But Thomas isn’t a loser, he just likes playing the role for his advantage. Which means that Happy Birthday is filled with pointless side-steps where he tries his hand at Marc Bolan stomp (“Pink Strawberry Shake”), self-loathing (“Fun”) and temper tantrums (“Zit”).
Not once do you believe that Happy Birthday is nothing more than a sound-collage of the shit he finds amusing or intriguing, Since none of the songs could find a home in any of Thomas’ other projects, he built a name out of the outtakes, tapped a pair of locals to help flesh out the meanderings, and got signed to Sub Pop after less than a half-dozen shows.
I understand that all of this sounds like sour grapes, it isn’t. While it may be true that I like my “bands” to actually be bands and work a little bit more than five shows before they even record a fucking demo (which is what this is, mind you), Happy Birthday reek of amateurism that is intentionally manufactured and marketed as high art.

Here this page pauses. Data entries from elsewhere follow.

crystal & symmetry & case & theory & remark & result & lab value \\
\hline
In$_{2}$CdSiAs$_{4}$ & I$\bar{4}$2m & - & SG4 & - & calculated smallest direct gap 0.222 eV & - \\
Pd$_{5}$MgTe & P4/mmm & - & M06-SX & - & density of states within about 0.2 eV of the Fermi level 0.208 states/eV per atom & - \\
TiAs$_{2}$O$_{6}$F$_{2}$ & P$\bar{3}$m1 & - & r2SCAN+D3(BJ) & - & lowest optical phonon at the zone centre (negative if imaginary) -85.95 cm⁻¹ & - \\
CdMg5S4Te2 & P3m1 & - & GGA-PBEsol & - & volume 26 Å³/atom & - \\
ZrY$_{3}$O & Pm$\bar{3}$m & - & GGA-PBEsol & without LO-TO splitting & top optical phonon 327 cm-1 & - \\
Au$_{2}$SiS$_{3}$ & Cc & - & PET-MAD-S 1.6 (machine-learned potential) & without LO-TO splitting & top optical phonon 562 cm-1 & - \\
NiMo$_{2}$W & I4/mmm & - & PET-OMat-S (machine-learned potential) & without LO-TO splitting & top optical phonon 223 cm-1 & - \\
LiYCl4 & C2/m & - & HSE06+D3 & without LO-TO splitting & top optical phonon 309 cm-1 & - \\
AuCuCl6 & R-3 & - & GGA-PBEsol & without LO-TO splitting & top optical phonon 302 cm-1 & - \\
In4AlPAs4 & Imm2 & - & PET-OMAD-S (machine-learned potential) & - & shear modulus (Hill average) 27.49 GPa; Young's modulus (Hill average) 71.20 GPa; Poisson's ratio (Hill average) 0.295; Vickers hardness (empirical estimate) 4.152 GPa; longitudinal speed of sound in a polycrystal 4.298 km/s; transverse speed of sound in a polycrystal 2.318 km/s & - \\
In$_{5}$AsSb$_{4}$ & R3m & - & GGA-PBEsol & - & energy of formation -0.1 eV/atom & - \\
MgSn4Se5 & R-3m & -1% biaxial strain in the (0001) plane & r²SCAN & - & strain normal to the (0001) plane 0.988 % & - \\
Ga$_{3}$CuSc$_{2}$ & P3m1 & - & PET-OMat-S (machine-learned potential) & - & bulk modulus 85 GPa & - \\
SrCs$_{2}$H$_{4}$ & I4/mmm & - & WC & - & mean electron mass 0.65 m_e & - \\
Ni$_{2}$CoFe & P4/mmm & - & vdW-DF-cx & - & density of states within about 0.4 eV of the Fermi level 0.864 states/eV per atom; spin polarisation near the Fermi level -44.83 %; largest spin moment on one atom 2.681 μB & - \\
CdMgTe$_{2}$ & P$\bar{4}$m2 & +3% biaxial strain in the (001) plane & r²SCAN & - & energy relative to the unstrained cell 6.888 meV/atom; mean in-plane stress, positive in tension 1.065 GPa & - \\
CrWV$_{4}$ & P4/mmm & - & SevenNet-l3i5 (machine-learned potential) & - & energy of formation -0.1 eV/atom & - \\
CrMo$_{2}$W & F$\bar{4}$3m & -2.25% biaxial strain in the (001) plane & r²SCAN & - & density 12.47 g/cm³; mean distance to the nearest neighbour 2.646 Å; shortest distance from Mo to its first shell of neighbours 2.646 Å; longest distance from Mo to its first shell of neighbours 2.646 Å; strain normal to the (001) plane 1.489 % & - \\
TiBaO$_{3}$ & C222$_{1}$ & - & r²SCAN & - & volume 13 Å³/atom & TiBaO3 (R3m): volume = 12.84 Å³/atom (diffraction) \\
InGa4Bi5 & I-4m2 & - & HISS & - & calculated band gap 0.0 eV & - \\
W$_{6}$MoTa & P4/mmm & - & r²SCAN & - & phonon-limited resistivity at 300 K 6 μΩ cm & - \\
YHOSe & P2$_{1}$/m & - & r2SCAN+D3(BJ) & - & calculated band gap 2.5 eV & - \\
WScN$_{3}$ & Ama2 & - & r²SCAN & - & density 6.796 g/cm³; mean distance to the nearest neighbour 1.902 Å; lattice constant a 3.605 Å; lattice constant b 14.42 Å; lattice constant c 5.090 Å; mean distance from the Sc site to its 6 nearest neighbours 2.275 Å & - \\
Fe$_{4}$YMg & F$\bar{4}$3m & - & HSE06 & - & calculated band gap 0.0 eV & - \\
DFT results

low-density a-InGaZnO₄ (ρ = 5.53 g/cm³), In atom (with a share of the trapped electrons; neighbours O at 2.07, 2.19 and 2.23 Å; nearest metal In at 2.93 Å; 2.23 Å from the defect) at an O vacancy holding one H (charge -1; as H on metal; the missing O was bonded to 3 In and 1 Ga; nearest metals Ga at 2.0 Å, In at 2.2 Å, In at 2.3 Å, In at 2.7 Å and In at 3.0 Å) by r²SCAN ΔSCF (remark: not checked against measurements; a learned potential made the glass; metals trap two of the electrons, and in HSE06 such forms are almost never as stable as charge +1; without the cell's charged background, about 0.2 eV higher per unit of positive charge) => In 3d core-level shift (CLS) from the mean In binding energy in the pristine film 0.00 eV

First-principles data

HSE06-D3(BJ)//r²SCAN+rVV10 run on gaseous AlF2(OCH3) (remark: only r2SCAN+rVV10 has a lab check's verdict) finished: dimerisation energy per dimer formed, with bound dimers negative = -3.12 eV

To explain: the debut from Tune Yards was indeed high art.
Happy Birthday’s debut is a sketchbook of Ligers.
And while ligers are in fact real, Kyle Thomas doesn’t appear to hold much truth in his newfound project. Happy Birthday, in fact, may be just another stopping point in his restless muse. In the irritating “Zit,” he may have let a bit of honesty slip out in the line “I was a twenty-something/Doing the folk thing/Now I don’t do anything” he screams.
Ain’t that the truth.
This review originally appeared in Glorious Noise.
After the publication, one of the band members pointed out a misquote of the lyrics and general exception to the low score:
It's ok you hate Happy Birthday. But do you really think us picking a genre and having a "mission statement" would help us make music you would like better? And I know the meme that we didn't have to do much to get signed is irritating. But we are a community of musicians who have been making albums for years (I started in 91) and have no money. And don't overestimate being on a label: we still don't. I'm not bitter, I love my life in music, but the image of snatched-up amateurs is a total stretch (I'm a music teacher!). Ho hum. And it's "fuck thing" not "folk thing".
Which prompted another commenter to admit:
"Doing the fuck thing" is kinda weird and creepy. I'll give one more star for that alone."
Which prompted another commenter to note:
"I second the notion that it's weird and creepy."